It was launched in 2003 and much of the press sniffed at it, some saying it was no more than VW Phaeton in a posh frock. What few even acknowledged let alone accepted was that the Continental shared not a single significant dimension with the Phaeton – not even its wheelbase – and, more relevantly still, the choice was not between a bespoke Bentley or a Bentley using VW-derived architecture, but between a Bentley that made the most of its parent’s resources or no Bentley at all. And how quickly they had forgotten the dark old days when a Bentley really wasn’t a Bentley in any way at all, but a Rolls with difference badges and a different radiator grille.

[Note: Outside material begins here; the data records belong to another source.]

Crystal; Symmetry; Method; Remark; Result
Hf4Rh5Ir; C2/m; r²SCAN; -; mean interband ε2 from 800 to 2500 nm 39
La2CoGaC; P4/mmm, #123; r²SCAN; -; "plasma frequency 2.57 eV; rms Fermi velocity 3.66 ×10⁵ m/s; resistivity times mean free path 30.6 ×10⁻¹⁶ Ω m²; lowest plasma frequency 2.33 eV; highest plasma frequency 2.68 eV; resistivity times mean free path along best axis 29.7 ×10⁻¹⁶ Ω m²"
WAl5; R-3c; r²SCAN; -; states at the Fermi level 0.24 per eV per atom
Ce2Ni4GeSi3; P-4m2, #115; r²SCAN; -; formation energy -0.8 eV per atom
BaSrAg5Al5; Amm2, #38; r²SCAN; metallic, and in good metals electrons carry most of the heat; "bulk over shear modulus 1.88; longitudinal sound speed 4.34 km/s; transverse sound speed 2.42 km/s; mean sound speed 2.69 km/s; Debye temperature 287 K; minimum lattice thermal conductivity 0.66 W/(m K)"
CsNaBaBr4; P2_1/m, #11; r²SCAN+rVV10; -; formation energy -2.1 eV per atom
GdYbCd2; Fm-3m; r²SCAN; -; "plasma frequency 2.78 eV; rms Fermi velocity 3.19 ×10⁵ m/s; resistivity times mean free path 22.7 ×10⁻¹⁶ Ω m²"
double perovskite Nd2MgIrO6; -; r²SCAN; -; "mean Bader basin volume (Nd) 15.8 Å³; mean Bader basin volume (Mg) 4.4 Å³; mean Bader basin volume (Ir) 11.9 Å³; mean Bader basin volume (O) 12.3 Å³"
NaLiZnH4; Cmcm, #63; HSE06; -; "computed least direct gap 4.70 eV; computed band gap with spin-orbit coupling 4.70 eV"
Fe2Ni6Pt; C2/m, #12; r²SCAN; -; states at the Fermi level 0.84 per eV per atom
LaHfCu; P4/nmm, #129; r²SCAN; -; "mean Bader basin volume (La) 30.1 Å³; mean Bader basin volume (Hf) 17.8 Å³; mean Bader basin volume (Cu) 20.9 Å³"
Hf4RhIr3; I4/mmm; r²SCAN; -; "states at the Fermi level per eV per atom of its element (Hf 5d) 0.53; states at the Fermi level per eV per atom of its element (Rh 4d) 0.72; states at the Fermi level per eV per atom of its element (Ir 5d) 0.44"
BaRh12Si6; R-3m, #166; r²SCAN; -; "reflectance (450 nm) 48 %; reflectance (550 nm) 51 %; reflectance (633 nm) 51 %; reflectance (650 nm) 51 %"
C8H9NO2S; P-1, #2; r²SCAN+rVV10; -; "hole mass (at 17° from [1−11]) 5.6 m_e; hole mass (at 26° from a) 14 m_e; hole mass (at 7° from [1−1−1]) 40 m_e"
Ba7SrAu3; P3m1, #156; r²SCAN+rVV10; -; "nearest neighbours (Sr–Au) 3.14 Å; nearest neighbours (Ba–Au) 3.23 Å"
CoFe3Sb2(PO4)6; R3, #146; r²SCAN+U; -; magnetic moment 0.0 μB per atom
WPd4Au; Pmmm, #47; r²SCAN; -; "interband ε2 (0.5 eV) 56; interband ε2 (0.75 eV) 46; interband ε2 (1 eV) 47; interband ε2 (1.25 eV) 44; interband ε2 (1.5 eV) 42; interband ε2 (2 eV) 31"
YCr2C2; Fddd, #70; r²SCAN; -; magnetic moment 0.0 μB per atom
EuPd2As2; I4/mmm, #139; r²SCAN; -; resistivity times mean free path along worst axis 18.5 ×10⁻¹⁶ Ω m²
Ca10Bi4O3; I4/mmm, #139; r²SCAN+rVV10; -; "unscreened plasma energy of free electrons 2.12 eV; least unscreened plasma energy over polarisations 0.70 eV; lowest plasmon 8.69 eV; sunlight absorbed by an opaque piece 69 %; daylight through a 10 nm film 75 %; width of hyperbolic range 0.00 eV"
Dy4Ni2InGe4; C2/m, #12; r²SCAN; -; "states at the Fermi level per eV per atom of its element (Dy 5d) 0.35; states at the Fermi level per eV per atom of its element (Ni 3d) 0.39; states at the Fermi level per eV per atom of its element (In 5s) 0.013; states at the Fermi level per eV per atom of its element (In 5p) 0.16; states at the Fermi level per eV per atom of its element (Ge 4s) 0.012; states at the Fermi level per eV per atom of its element (Ge 4p) 0.16"
Pd5SnSb; P4/mmm, #123; r²SCAN; -; "absorption of a small sphere in water (400 to 700 nm) 20 μm²/μm³; absorption of a small sphere in water (700 to 1350 nm) 4.2 μm²/μm³"
Tl5InO4; C2/m, #12; r²SCAN+rVV10; -; "mean Bader charge (Tl) 0.61 e; mean Bader charge (In) 1.89 e; mean Bader charge (O) -1.23 e"
C2H8ClNS; P2_1/c, #14; r²SCAN+rVV10; -; "field gradient Vzz (N) 2.08 ×10²¹ V/m²; field gradient's asymmetry (N) 0.29; quadrupole coupling size (N) 1.03 MHz; highest NQR line (N) 0.843 MHz; field gradient Vzz (S) -23.2 ×10²¹ V/m²; field gradient's asymmetry (S) 0.71"
Hf4Se; I-42d; r²SCAN; -; "absorption of a small sphere in water (400 to 700 nm) 13 μm²/μm³; absorption of a small sphere in water (700 to 1350 nm) 4.0 μm²/μm³"
Ba3Si2As4; C2/c, #15; r²SCAN+rVV10 shifted to the HSE06 gap; -; "refractive index at 589 nm (at 11° from a) 3.44; refractive index at 589 nm (along b) 3.52; refractive index at 589 nm (at 44° from c) 3.58"
K3U2VTe6; C2/m, #12; r²SCAN+rVV10; -; "site moments (U) 2.53 μB; site moments (V) 2.63 μB"
YPd2Zn3; P6/mmm, #191; r²SCAN; -; volume 17 Å³ per atom
CaYIn4; Pmmm, #47; r²SCAN; -; formation energy -0.5 eV per atom
LaMg6In2; P4/mmm; r²SCAN; -; "absorption of a small sphere in water (400 to 700 nm) 11 μm²/μm³; absorption of a small sphere in water (700 to 1350 nm) 3.2 μm²/μm³"
Li6FeV3(PO4)6; P1, #1; r²SCAN+U; -; "electrons per atom (filled shells, Fe 3d) 5.6; band centre from the valence band top (filled shells, Fe 3d) -7.40 eV; electrons per atom (filled shells, V 3d) 3.0; band centre from the valence band top (filled shells, V 3d) -2.38 eV; electrons per atom (filled shells, P 3p) 1.0; band centre from the valence band top (filled shells, P 3p) -6.79 eV"
CoIr2Te6; C2/m, #12; r²SCAN; -; "elastic constant (C11) 203 GPa; elastic constant (C12) 45.0 GPa; elastic constant (C13) 53.5 GPa; elastic constant (C22) 166 GPa; elastic constant (C23) 39.6 GPa; elastic constant (C33) 110 GPa"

Happily, the public were far less reserved and flocked to the sharp-suited new coupe. It was the most powerful Bentley in history, the fastest and, as something of a bonus, the cheapest in real terms too. It cost £112,750 and had 552bhp. By contrast the extant Arnage had 450bhp yet cost £170,000. Sales began in earnest in 2004 and having sold barely 1,000 cars the year before, over 6,500 Bentleys rolled off the rebuilt lines in Crewe. With the addition of the four-door Flying Spur version, sales soon topped 10,000 units.
In fact, those early cars were quite rough diamonds but Bentley never stopped working on it. Over the years the Continental lost weight, was turned into one of the best-engineered convertibles that ever existed and steadily gained power. Then a 2011 face life and the addition in 2013 of a 4-litre twin turbo V8 gave it a whole new lease of life.